Born: July 3, 1954; Died: April 5, 2014,aged 59.

Gordon Smith, who has died aged 59, was a former Scotland Under-23 full-back. He was born in Partick, but raised in Drumchapel, learning the game with the Glasgow United Boys Club team.

This had proved to be a profitable recruiting ground for St Johnstone, and when future Scotland boss Willie Ormond snapped up Smith in November 1969, the 15-year-old was following in the footsteps of Alex Macdonald and John Connolly, both of whom had gone to Perth from United.

Back then, Smith was a midfielder, making his first-team debut in that role, against Montrose, at Links Park, on 30 August, 1972. However, after Ormond left to manage Scotland, Smith was switched to full-back, to such good effect that he won four Scotland Under-23 caps, twice facing each of Denmark and Romania in the European Under-23 Championships qualifying round of season 1975-76. He was only the third Perth Saint to be selected for the Under-23 squad.

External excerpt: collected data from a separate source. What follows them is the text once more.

First-principles data

formula & symmetry & system & theory & remark & result & expt. \\
\hline
CoAlO3 & R-3 & (0001) surface, 8.6 Å film & GGA-PBE & doubtful: it includes the strain energy of another functional's geometry & surface formation energy 1.41 J/m² & - \\
WTeSe & Pm, monoclinic & nanosheet, layer count 2 & LDA & - & workfunction 4.75 eV & - \\
(001) FeSi-type cobalt monosilicide surface & - & d$_{slab}$ = 4.4 Å & WC & - & workfunction 4.56 eV & CoSi (P213): work function = 4.87 eV (polycrystal) \\
B2 CoFe & - & - & GGA-PBE & - & net magnetic moment μ 2.27 μB/atom & saturation moment per atom = 2.5 μB (0 K) \\
Ge$_3$C & P$\bar{6}$m2, hexagonal & point defect V$_{\mathrm{C}}$ (q = 0), 32-atom cell, Ge-rich growth conditions & MACE-MPA-0 (machine-learned potential) & - & formation enthalpy 1.27 eV & - \\
willemite-II silicon nitride & - & point defect H$_{\mathrm{i}}$ (q = 0), 28-atom cell, N-rich growth conditions & r²SCAN & - & formation enthalpy 3.73 eV & - \\
Hf$_2$Nb$_2$C$_2$PN & I4/mmm, tetragonal & point defect V$_{\mathrm{P}}$ (q = 0), 32-atom supercell & GGA-PBEsol & - & N(E) within ~0.4 eV of E$_F$ 0.382 states/eV per atom & - \\
romarchite (tin monoxide) & - & nanosheet, layer count 4 & LDA & - & electron affinity χ 4.18 eV & SnO (P4/nmm): electron affinity = 3.8 eV (printed film about 4 nm thick, UPS) \\
(11$\bar{2}$0) hexagonal gallium phosphide surface & - & d$_{slab}$ = 9.6 Å & HSE06@PBE & - & electron affinity χ 3.63 eV & GaP (cubic, F-43m): electron affinity = 4 eV \\
Hf3ZrS8 & P-3m1 & neutral S vacancy (site 2 of 4), 36-atom cell & r²SCAN & doubtful: the moment doesn't fit the electron count, so bands are partly filled on this k-mesh & total spin magnetic moment of the cell 1.485 μ_B; largest single-site spin moment (m$_{max}$) 0.276 μ_B & - \\
As$_2$Te$_3$ (arsenic tritelluride) & - & nanosheet & GGA-PBE & - & electron affinity χ 4.21 eV & - \\
AlIn$_3$As$_4$ & P$\bar{4}$3m, cubic & - & r²SCAN & doubtful: it includes the strain energy of another functional's geometry & formation enthalpy -0.45 eV atom⁻¹ & - \\
(100) Al$_3$Sn surface & I4/mmm, tetragonal & d$_{slab}$ = 4.3 Å & PET-OMAD-S (machine-learned potential) & - & surface formation energy 0.66 J/m² & - \\
Sn$_4$Ge$_3$C & P$\bar{4}$3m, cubic & - & GGA-PBE & - & density ρ 5.625 g/cc; ⟨d$_{NN}$⟩ 2.446 Å; unit-cell edge length a 5.925 Å; average bond length from Ge to its 4 closest atoms 2.658 Å; average bond length from C to its 4 closest atoms 2.319 Å & - \\
Hf$_3$Zr$_2$N$_5$ & Immm, orthorhombic & - & PET-OMAD-S (machine-learned potential) & - & lowest ω$_{opt}$(Γ) (< 0 if imaginary) 106.0 cm^-1 & - \\
Zr3Hf3N8 & Imm2 & neutral Zr vacancy (6-fold site), 28-atom cell & HSE & doubtful: the moment doesn't fit the electron count, so bands are partly filled on this k-mesh & calculated largest energy gap near the Fermi level 0.771 eV; calculated E$_{LUMO}$ − E$_{HOMO}$ 0.000 eV; total spin magnetic moment of the cell 2.5 μ_B; largest single-site spin moment (m$_{max}$) 0.328 μ_B & - \\
AuBr & P42/ncm & sheet, 3 layers & HSE06@PBE & - & calculated E$_{gap}$ 2.51 eV & - \\
Bi2Te2S & - & sheet & GGA-PBE & - & mixing energy relative to isostructural Bi$_2$Te$_3$ and Bi$_2$S$_3$ sheets 30.63 meV per atom & - \\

The St Johnstone player was in good company in those Under-23 squads. Alan Rough was the goalkeeper, Frankie Gray his full-back partner; the central defenders were Alan Hansen, David Narey and Willie Miller, while Andy Gray, Willie Pettigrew, Alfie Conn Jnr and the other Gordon Smith, the subsequent SFA chief executive, were amongst the forwards.

He had played his part in getting Saints into the inaugural Premier Division that season but that first Premier League campaign was a disaster for the Perth club, who were relegated and, with the club facing severe financial pressure the following season, when Aston Villa offered what was then, for them, a club record fee of £80,000, Smith, after 118 games for Saints, swapped central Scotland for the English Midlands.

In three seasons at Villa Park, he played nearly 100 games for the club, including an appearance, off the bench, in the English League Cup final, in his first season in Birmingham, in 1977. Indeed, it was from his cross that Villa legend Brian Little scored the cup-winning goal in the match, against Everton, at Old Trafford.

From Villa Park, he moved further south, after Tottenham Hotspur paid £150,000 to take him to White Hart Lane in 1979. He played around 50 games for Spurs during his three seasons with the club. He was in the squad for the 1981 FA Cup Final but had to watch from the stands.

From Tottenham, he returned to the Midlands, to join Wolverhampton Wanderers, for whom he played some 50 games during three seasons interrupted by injury.

He then crossed the Atlantic to play for Phoenix Pride and Pittsburg Spirit in the North American Indoor League, after which he retired and returned to his native Glasgow.

After football, he ran a company selling and installing advertising boards at football grounds across Europe, working mainly for companies associated with the Champions League.

Smith died after a short illness and is survived by his wife Elaine and children Sadie and Cameron.